JACKSONVILLE, FL: Grace will take on diocese

The Clay church has left the Episcopal denomination; a lawsuit over church property may be ahead.

By MARY MARAGHY
Clay County Line
1/21/2006

Leaders and lawyers at Grace Church said they plan to fight to keep their 6-acre, 17-building Kingsley Avenue campus, following a bishop's order to vacate or be sued.

Episcopal Bishop John Howard -- leader of Florida's 21-county, 31,000-member diocese -- has barred the Rev. Sam Pascoe, Grace's pastor for 20 years, from performing priestly duties on the property.

Pascoe, who said he no longer reports to Howard anyway, said he and his staff scrambled Tuesday night to gather essential documents in case the bishop's staff came to change the locks. Normal church services will continue, officials said.

The Rev. Canon Kurt Dunkle, Howard's chief assistant, said the deadline was Wednesday for the church to turn over the keys but Grace officials said they won't without a court order.

"We have received no statement of their intent, therefore we are proceeding along with legal action," Dunkle said.

Grace officials said they will defend a lawsuit but don't want to sue the diocese because it would be costly and ungodly. Thus it's a waiting game to see who sues first.

Meanwhile, Grace officials and Dunkle said Grace Episcopal Day School will operate as usual.

"The day school is very healthy and completely unaffected by the current controversy," Dunkle said. "We look forward to their continued success."

Grace is the first Florida church threatened with litigation after leaving the Episcopal Church USA. Eight churches have left citing disagreements with the national church's ordination of a gay bishop. Four more, including the Church of the Good Samaritan in Orange Park, plan to leave.

Meanwhile, many churches are watching to see what happens at Grace, the first of the rift churches ordered to vacate church premises.

Three churches that left -- Calvary Church in Jacksonville, St. Michael's in Gainesville and St. Luke's Community of Life in Tallahassee -- left their buildings and worship elsewhere.

Under Episcopal law, or canon law, the diocese holds deeds to all church properties.

"Across the nation, canon law is losing ground in the courts," said David Dearing, a Grace church member and attorney. "We bought the land. We built the buildings. We maintain them. We pay the staff."

It's unfair to have to give it up, said Pascoe, who said the bishop has never visited his church nor provided any funding, aid or even emotional support.

Grace stopped sending money to the national Episcopal Church in 2003 and then the Florida diocese in 2004 . It has continued to send money directly to the same programs and ministries it has always supported.

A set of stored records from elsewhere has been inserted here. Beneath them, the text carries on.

Relaxed surfaces of Ti2ReB2 (P4/mbm)

Miller indices refer to the conventional cell with roughly a = 5.9 Å, c = 3.2 Å. A slab's termination, or an adsorbate's site, needn't be the most stable one. Unless it was free, the lattice is the bulk crystal's, which may come from another functional.

A (201) slab (20 B, 10 Re and 20 Ti atoms), relaxed in r2SCAN:
50
Lattice="5.927 0 0 0 8.6729 0 0 0 24.2925" pbc="T T F"
B 3.679 2.709 7.478
B 5.211 7.046 7.478
Ti 4.093 0.392 7.57
Ti 4.798 4.729 7.57
Re 5.883 2.284 7.869
Re 3.007 6.62 7.869
Ti 1.948 4.149 8.137
Ti 1.015 8.486 8.137
B 2.313 1.854 8.164
B 0.65 6.19 8.164
B 5.285 0.71 9.516
B 3.605 5.046 9.516
Ti 4.033 2.712 9.728
Ti 4.858 7.048 9.728
Re 2.966 0.262 9.953
Re 5.925 4.598 9.953
Ti 1.076 2.156 10.268
Ti 1.888 6.493 10.268
B 2.316 4.175 10.444
B 0.648 8.512 10.444
B 5.294 3.03 11.676
B 3.597 7.367 11.676
Ti 4.867 0.712 11.851
Ti 4.023 5.048 11.851
Re 2.964 2.597 12.146
Re 0 6.934 12.146
Ti 1.904 0.146 12.441
Ti 1.06 4.483 12.441
B 0.633 2.164 12.616
B 2.33 6.501 12.616
B 3.611 1.019 13.849
B 5.279 5.356 13.849
Ti 4.851 3.038 14.025
Ti 4.039 7.375 14.025
Re 0.002 0.596 14.34
Re 2.961 4.933 14.34
Ti 1.894 2.483 14.564
Ti 1.069 6.819 14.564
B 2.322 0.148 14.776
B 0.642 4.484 14.776
B 3.614 3.341 16.128
B 5.277 7.677 16.128
Ti 3.979 1.045 16.155
Ti 4.912 5.382 16.155
Re 0.044 2.911 16.424
Re 2.92 7.247 16.424
Ti 1.129 0.466 16.722
Ti 1.834 4.802 16.722
B 2.248 2.485 16.815
B 0.716 6.822 16.815

A (211) slab (24 B, 12 Re and 24 Ti atoms), relaxed in r2SCAN with the first 20 atoms held:
60
Lattice="6.7195 0 0 -2.9831 8.1438 0 0 0 26.2446" pbc="T T F"
B 4.303 1.413 11.426
Ti 3.934 3.755 11.415
B -1.294 7.378 11.561
Ti 3.17 8.093 11.697
Re -0.369 2.631 11.781
Ti -0.172 5.312 11.865
B 4.292 6.027 12.002
Ti 2.047 1.507 12.148
B 1.678 3.848 12.136
Re 0.753 7.66 12.798
Ti 2.442 5.67 13.447
B 2.812 3.328 13.459
B 0.198 1.149 13.593
Ti 4.661 1.864 13.73
Re 4.859 4.546 13.814
Ti -1.663 7.227 13.898
B 2.8 7.942 14.034
Ti 0.556 3.422 14.181
B 0.186 5.763 14.169
Re 2.245 1.431 14.83
Ti -2.832 8.069 7.424
B 4.449 5.725 7.525
B 1.73 3.486 7.665
Ti -0.486 4.205 7.693
Ti 2.898 1.5 7.85
Re -0.425 6.947 7.766
B 0.688 2.188 7.974
Ti 2.019 5.755 8.084
B 1.631 8.057 8.093
Re 3.73 3.882 8.654
Ti 5.428 1.835 9.303
B 2.804 7.607 9.381
B 0.203 5.456 9.515
Re 1.131 0.689 9.716
Ti -2.055 6.173 9.725
Ti 1.324 3.377 9.893
B -0.935 4.1 9.952
B 3.187 1.927 10.097
Ti 0.556 7.723 10.128
Re 2.243 5.737 10.762
B 1.301 5.247 15.504
Ti 0.937 7.598 15.476
B 5.425 3.081 15.639
Ti 3.175 3.793 15.706
Ti -0.192 1.015 15.872
Re 3.358 6.482 15.862
B 4.273 1.713 16.069
B -1.311 7.719 16.205
Ti -0.942 5.35 16.25
Re 0.755 3.35 17.008
Ti 2.428 1.403 17.531
B -0.166 7.174 17.601
Ti 1.681 5.731 17.721
Re 4.878 0.249 17.849
B 3.923 4.98 17.762
Ti 4.975 2.91 17.905
B 2.789 3.67 17.96
B 0.043 1.474 18.091
Ti -2.455 7.301 18.15
Re -0.787 5.362 18.687

A (111) slab (20 B, 10 Re and 20 Ti atoms), relaxed in r2SCAN with the first 20 atoms held:
50
Lattice="6.7195 0 0 1.4916 6.5519 0 0 0 27.1342" pbc="T T F"
Ti 1.32 1.799 11.491
Re 3.736 2.981 11.491
Ti 6.153 4.164 11.491
Re 7.842 6.257 11.491
B 5.783 1.934 12.206
Ti 3.934 0.458 12.402
B 4.303 4.952 12.754
B 3.169 6.373 12.754
Ti 2.047 4.314 13.105
B 6.917 2.839 13.302
Ti 6.548 0.609 14.017
Re 2.245 1.791 14.017
Ti 4.661 2.973 14.017
Re 6.35 5.067 14.017
B 4.292 0.744 14.732
Ti 3.934 5.82 14.928
B 2.812 3.762 15.28
B 1.678 5.183 15.28
Ti 7.275 3.124 15.631
B 5.426 1.648 15.828
Ti 6.845 2.781 7.478
B 5.792 0.872 7.857
B 4.75 2.178 7.857
Ti 3.613 0.202 8.103
B 3.29 5.306 8.373
Re 1.114 0.847 8.898
Ti 2.835 2.97 8.921
Re 5.179 4.174 8.898
Ti 7.63 5.381 8.921
B 7.291 3.137 9.637
Ti 5.446 1.665 9.965
B 3.172 1.023 10.217
B 5.807 6.141 10.217
Ti 3.558 5.52 10.62
B 1.697 4.035 10.736
Ti 3.167 1.776 16.547
Ti 6.541 5.97 16.547
Re 0.748 0.603 16.56
Re 4.859 3.871 16.56
B 4.274 6.092 17.26
Ti 2.425 4.616 17.387
B 1.309 2.574 17.847
B 6.906 3.981 17.847
Ti 5.758 1.914 18.149
B 3.926 0.452 18.437
Ti 1.666 0.556 18.975
Re 3.314 2.792 19.037
Ti 5.017 4.777 18.975
Re 7.564 5.887 19.037
B 2.573 4.734 19.629

A (301) slab (28 B, 14 Re and 28 Ti atoms), relaxed in r2SCAN:
70
Lattice="5.927 0 0 0 11.1952 0 0 0 26.685" pbc="T T F"
B 3.69 8.211 7.599
Ti 2.058 9.945 7.919
Re 5.798 8.175 8.003
Ti 4.064 6.035 8.053
B 5.217 4.095 8.306
B 2.243 7.694 8.319
Ti 0.983 5.665 8.664
Re 2.995 3.777 8.771
Ti 4.822 1.848 8.852
B 3.639 11.064 9.138
B 0.645 3.424 9.163
Ti 1.931 1.433 9.523
Re 0.024 10.677 9.521
Ti 4.041 8.831 9.725
B 5.29 6.81 9.843
B 2.321 10.384 10.124
Ti 1.071 8.392 10.347
Re 2.952 6.452 10.373
Ti 4.86 4.554 10.523
B 3.606 2.556 10.7
B 0.645 6.135 10.927
Re 5.925 2.202 11.21
Ti 1.885 4.124 11.158
Ti 4.025 0.314 11.356
B 5.296 9.514 11.561
B 2.317 1.879 11.785
Ti 1.065 11.077 12.017
Re 2.959 9.175 12.11
Ti 4.865 7.262 12.155
B 3.596 5.252 12.371
B 0.646 8.84 12.638
Ti 1.903 6.824 12.842
Re 5.925 4.917 12.919
Ti 4.026 3.01 12.992
B 5.287 1.007 13.22
B 2.323 4.577 13.465
Ti 1.062 2.574 13.693
Re 2.962 0.667 13.766
Ti 4.866 9.956 13.842
B 3.609 7.939 14.047
B 0.633 0.332 14.314
Ti 1.902 9.518 14.53
Re 5.922 7.604 14.575
Ti 4.028 5.703 14.668
B 5.281 3.705 14.9
B 2.333 7.265 15.124
Ti 1.062 5.27 15.329
Ti 4.849 1.46 15.527
Re 2.961 3.382 15.475
B 3.608 10.644 15.758
B 0.642 3.028 15.984
Ti 1.896 1.03 16.162
Ti 4.034 8.387 16.338
Re 5.915 10.327 16.312
B 5.285 6.395 16.561
B 2.326 9.969 16.842
Ti 1.077 7.948 16.96
Ti 4.895 4.152 17.162
Re 2.988 6.102 17.164
B 3.609 2.16 17.522
B 0.675 5.716 17.547
Ti 1.859 3.736 17.833
Re 0.031 1.807 17.914
Ti 3.946 11.115 18.021
B 2.254 1.489 18.379
B 5.206 9.085 18.366
Ti 1.101 10.744 18.632
Re 2.834 8.604 18.682
Ti 5.021 6.835 18.766
B 0.726 8.568 19.086

A (211) slab (48 B, 24 Re and 48 Ti atoms), relaxed in r2SCAN:
120
Lattice="8.6729 0 0 -4.0505 12.6191 0 0 0 26.8941" pbc="T T F"
Re 4.483 12.595 7.556
Ti -0.142 5.452 8.07
Ti 2.117 11.687 8.093
B 6.178 5.769 8.178
B -0.252 12.023 8.162
B 2.67 2.765 8.309
Ti 4.142 4.599 8.344
B 5.015 9.055 8.293
Ti -2.215 10.852 8.336
Re 6.669 3.59 8.401
Re 0.27 9.854 8.415
Ti 0.401 2.424 8.527
Ti 2.708 8.657 8.492
B 4.15 10.553 8.482
B 7.062 1.191 8.63
B 1.849 4.208 8.632
Ti 4.698 1.678 8.708
B 0.644 7.576 8.749
Ti -1.644 7.98 8.732
Re 2.312 0.721 9.239
Re 4.667 7.065 9.307
Ti 2.175 6.159 9.943
B 6.156 0.31 10.028
B -0.178 6.627 10.034
Ti 4.455 12.45 9.985
B 5.052 3.497 10.154
B -1.316 9.803 10.19
Re 0.262 4.282 10.374
Ti 6.498 5.372 10.383
Re 2.559 10.56 10.372
Ti 0.118 11.674 10.383
Ti 2.724 3.167 10.539
Ti 5.019 9.476 10.543
B 4.174 5.039 10.598
B -2.203 11.346 10.609
B 0.709 1.909 10.741
B 3.023 8.224 10.739
Ti 7.056 2.383 10.759
Ti 0.685 8.694 10.789
Re 4.613 1.485 11.391
Re -1.756 7.802 11.42
B 2.153 7.336 12.05
Ti 2.16 0.584 12.057
B -0.154 1.038 12.07
Ti 4.474 6.894 12.073
B -1.303 4.24 12.224
B 1.006 10.55 12.223
Ti 0.141 6.117 12.337
Ti 2.45 12.421 12.341
Re 2.595 5.016 12.41
Re 4.904 11.317 12.432
Ti 5.048 3.909 12.521
Ti -1.321 10.219 12.526
B 6.488 5.778 12.68
B 0.127 12.09 12.671
B 3.04 2.665 12.791
Ti 0.709 3.118 12.787
B 5.342 8.979 12.805
Ti 3.017 9.426 12.8
Re 6.933 2.226 13.439
Re 0.573 8.535 13.455
Ti 4.489 1.334 14.095
B 2.163 1.782 14.089
Ti -1.876 7.643 14.107
B 4.466 8.096 14.103
B 1.017 4.982 14.214
B 3.328 11.29 14.223
Ti 0.154 0.542 14.368
Ti 2.458 6.852 14.373
Re 4.91 5.745 14.484
Re -1.449 12.063 14.462
Ti -1.308 4.644 14.558
Ti 1.005 10.959 14.554
B 6.5 0.211 14.671
B 0.136 6.521 14.67
B 5.353 3.425 14.844
Ti 3.032 3.866 14.821
B -1.013 9.723 14.824
Ti 5.346 10.177 14.837
Re 0.589 2.959 15.474
Re 2.893 9.275 15.503
Ti 6.821 2.066 16.106
Ti 0.45 8.378 16.135
B 4.482 2.536 16.155
B -1.877 8.852 16.154
B 3.332 5.721 16.296
B -3.015 12.034 16.285
Ti 2.487 1.285 16.351
Ti 4.782 7.594 16.355
Re 4.947 0.2 16.522
Ti 1.008 5.388 16.511
Re -1.429 6.479 16.52
Ti 3.337 11.706 16.512
B 0.149 0.958 16.704
B 2.454 7.264 16.741
B -0.989 4.134 16.86
B 1.35 10.451 16.866
Ti -1 10.93 16.91
Ti 5.331 4.602 16.951
Re 2.839 3.696 17.587
Re 5.194 10.039 17.655
B 6.861 3.185 18.145
Ti 0.477 2.781 18.162
Ti 2.808 9.083 18.186
B 5.656 6.552 18.262
B 0.444 9.57 18.264
B 3.356 0.208 18.412
Ti 4.797 2.103 18.402
Ti -1.568 8.336 18.368
Re 7.236 0.907 18.479
Re 0.836 7.171 18.494
B 2.491 1.706 18.602
Ti 3.363 6.162 18.55
B 4.836 7.996 18.586
Ti -3.003 12.528 18.558
B 1.328 4.992 18.716
B 3.708 11.357 18.732
Ti -1.025 5.308 18.824
Ti 1.338 11.693 18.801
Re -1.028 10.785 19.338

Pascoe said he's shocked by the swiftness, mean-spirited and punitive nature of the bishop's demands, which came following Grace's Jan. 6 standing-room only service which marked its disassociation with the diocese and its Jan. 8 service announcing the church's realignment under the conservative Anglican bishop of Rwanda.

Pascoe said Howard and/or his representatives were invited, but did not attend, the disassociation service where Grace leaders ceremonially boxed up their Episcopal records, books, flags and garments.

"There was no one to hand them to," Pascoe said, adding that he's still willing to turn all that stuff over. "We don't need them anymore. We're Anglican."